Fake threats to flights
How severe a penalty should a culprit receive for making a fake bomb threat?
This has become an urgent question after two separate incidents last week disrupted 16 domestic flights.
Two suspects have been apprehended and will stand trial. But even if they are found guilty, they will probably receive a prison sentence of less than five years, just as their predecessors did, even though the maximum prison sentence for such a crime is 15 years.
The light punishments handed down to the perpetrators of such thoughtless threats do not match the losses incurred by the airlines, airports and passengers, not to mention the psychological damage they have inflicted on those onboard the aircraft concerned.
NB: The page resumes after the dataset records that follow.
Simulation summary

PHF2 (space group P212121); vdW-DF-cx; calculated VBM–CBM gap 2.8 eV
InGaAlN3 (space group P3m1), -0.75% biaxial strain in the (0001) plane; HSE06@PBE; calculated VBM–CBM gap 1.8 eV
MgMn$_2$S$_4$ (space group Fd$\bar{3}$m); r2SCAN+rVV10; calculated VBM–CBM gap 0.0 eV
HfNb$_3$N$_4$ (space group Pmm2); GGA-PBEsol; calculated VBM–CBM gap 0.0 eV
Ca3SSe2 (space group P-6m2); HSE06@PBE; calculated VBM–CBM gap 3.0 eV
TaHfW$_2$N$_4$ (space group Pmm2), Pmm2 order with 22% unlike pairs; r²SCAN; calculated VBM–CBM gap 0.0 eV
δ-MoN (space group P6$_3$mc); rSCAN; calculated VBM–CBM gap 0.0 eV; vs measured: band gap = 0 eV (hexagonal, ordered, a metal, no gap)
ordered Hf$_{0.5}$Ti$_{0.5}$N (space group P4/mmm), +1% biaxial strain in the (100) plane; GGA-PBE; calculated VBM–CBM gap 0.0 eV
vacancy-ordered double perovskite Cs$_2$SnI$_6$; HSEsol; calculated VBM–CBM gap 0.7 eV
beta-Ge3N4 (space group P63/m); HSE; calculated VBM–CBM gap 3.5 eV
cubic SrTiO$_3$ (space group Pm$\bar{3}$m), -0.8% biaxial strain in the (001) plane; GW (G0W0@PBE); calculated VBM–CBM gap 3.2 eV; vs measured: unstrained SrTiO3 (Pm-3m): band gap = 3.2 eV (298 K)
LaYAl2O6 (space group R32), +1.6% biaxial strain in the (0001) plane; HSE06@PBE; calculated VBM–CBM gap 6.7 eV
GeSiO4 (space group Pmn21), +4.5% shear strain between [001] and [100]; HSE06@PBE; calculated VBM–CBM gap 4.9 eV
Ni$_2$CuZn$_3$ (space group P4/mmm); RPBE; calculated VBM–CBM gap 0.0 eV
clinopyroxene MgGeO$_3$, +4.5% uniaxial strain along [001]; r2SCAN+D3(BJ); calculated VBM–CBM gap 3.0 eV; vs measured: unstrained MgGeO3 (Pbca): optical gap = 5.68 eV (polycrystal, 295 K, diffuse reflectance)
ordered Ge$_{0.5}$Sn$_{0.5}$S$_{0.5}$Te$_{0.5}$ (space group P4/mmm); vdW-DF-C09; calculated VBM–CBM gap 0.0 eV
TiSSe (space group P6$_3$mc); GFN1-xTB (tight binding) (remark: doubtful: it relaxed to a cell whose proportions differ from the given one's by over 8%); calculated VBM–CBM gap 0.0 eV
Cr$_2$SbTe (space group P$\bar{6}$m2); DFT-LDA; calculated VBM–CBM gap 0.0 eV
zinc blende ZnS (space group F$\bar{4}$3m), -3.6% biaxial strain in the (001) plane, other dimensions held; GGA-PBEsol; calculated VBM–CBM gap 2.4 eV; vs measured: unstrained ZnS (sphalerite, F-43m): band gap = 3.6 eV
ScGe$_2$TaO$_6$ (space group P4/mmm); mBJ; calculated VBM–CBM gap 1.9 eV
ordered Hf$_{0.5}$Ti$_{0.5}$Mo$_{0.5}$W$_{0.5}$O$_4$ (space group Pm); GGA-PBEsol; calculated VBM–CBM gap 0.0 eV
TiO$_2$-II (space group Pbcn); DFT-LDA; calculated VBM–CBM gap 2.5 eV; vs measured: TiO2 (Pbcn): band gap = 3.18 eV (powder, nanostructure, valence-loss EELS and UV-VIS diffuse reflectance)
La$_4$Al$_3$FeO$_{12}$ (space group Im$\bar{3}$m), +2.4% biaxial strain in the (001) plane, other dimensions held; r²SCAN; calculated VBM–CBM gap 1.8 eV
Sr$_2$CoMnO$_5$ (space group P4/mmm), +2.4% uniaxial strain along [001], other dimensions held; GGA-PBE; calculated VBM–CBM gap 0.0 eV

Airlines and airports cannot afford to dismiss a threat as fake and they must treat each threat as real. They have to let flights that have been threatened land as quickly as possible and delay the take off of those still on the ground, then the police have to conduct thorough security checks of planes and passengers. The economic losses for an airline can be millions of yuan.
In recent years, some people have made such threats to delay the arrival of a creditor or even just for fun, without giving any thought to the serious consequences their threats will have. At least 10 false bomb threats were reported in China last year.
Although the motivations of such offenders are not as malicious as those of terrorists, the disruption such a threat causes to social order, the psychological damage passengers and crew on the flights suffer and the economic losses incurred may be as severe as a real terrorist threat.
That such bomb hoaxes repeatedly occur is arousing complaints that law enforcement and the Criminal Code are too lenient on the perpetrators and they are failing to act as effective deterrents.
Too light a penalty for such an offence will only reinforce the belief that making fake threats is not a serious crime.
It is high time the law is revised and made as detailed as possible to make sure that such horrible crimes are adequately punished to deter others from such reckless acts of folly.